Back in 2008, we wrote about Language Death and Why It Matters, lamenting the loss of “repositories of information and understanding that took thousands of years to gather.” In 2009, Google began a project to collect and preserve audio, video, and other digital artifacts of at-risk languages before they disappear altogether. Famously, the company has a stated mission “to organize the world’s information and make it universally accessible and useful.”
Today, Google released the results of its most ambitious language preservation project to date. The Endangered Languages Project houses information about more than 3,000 of the 7,000 still extant languages. Data for the project was provided by the Catalogue of Endangered Languages (ELCat), produced by the University of Hawai'i at Manoa and The Institute for Language Information and Technology (The Linguist List) at Eastern Michigan University. The site also lists the many supporting organizations, now formalized as the Alliance for Linguistic Diversity. The Endangered Languages Project provides an online resource for language activists around the world and a reference point for sharing the latest updates on lesser-used and minority languages.
Thank goodness. The world is now losing two languages per month. As endangered language expert K. David Harrison explains, "No culture has a monopoly on human genius" (see "A Digital Love Letter to a Dying Language.")
Google manager Siobhán Ní Chonchúir told the Irish Times that the project is “an important step to preserve what the elders know and to give the next generation a chance to learn from their heritage.” We could not agree more. As we have written in the past, “Of the 6,912 known living human languages, only 2,261 have writing systems.” Therefore, audio and video are tremendously important in studying and conserving these languages. In the coming week, Common Sense Advisory will release updated figures for the Availability Quotient and e-GDP of online languages. This year’s numbers show a new power being exerted by a “long tail effect” of languages.
What does this news mean for Google? The company already provides core web applications in over 120 world languages. Wikipedia supports active content creation in roughly 280 languages and dialects. By collecting information on over 3,000 human tongues, http://www.endangeredlanguages.com will represent a living treasure-trove of data and human culture for students, anthropologists, cultural curators, for the speakers themselves – and last but not least, for nearby peoples who may want to better understand their neighbors. Many of Google’s own initiatives stand to benefit from this information, too.

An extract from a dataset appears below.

formula; symmetry; functional; total magnetic moment per atom [μB per atom]
LiAlCl4; I-4; r²SCAN; 0.00
LuZn4; I4/mmm; r²SCAN; 0.00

In recent research and posts about linguistically diverse areas – such as The Need for Translation in Africa and India Contemplates a Billion Web Users – we’ve demonstrated both the humanitarian and the economic benefits of translation. South America remains another language hotspot; for instance, Bolivia alone hosts greater language diversity today than the entire European continent. The many benefits of translation extend not only to the native speakers of those languages, but to the government and non-governmental organizations serving those populations, to investors and for-profit entities seeking to build new markets, and to language service providers looking to extend into new geographies.
In addition to these economic and social benefits, this announcement from Google reminds us of the cultural benefit to all humankind of cultural diversity and survival. Throughout history, language minority groups – and their people – have often been lost in the shuffle. Dominant world languages have long bullied smaller ones spoken by communities with less power, fewer resources, or less proclivity for destruction. When someone asks, “Are endangered languages worth saving?” what they are asking is, “Do these people really matter?” Today’s announcement reveals Google’s simple answer: “Yes.” To all of us.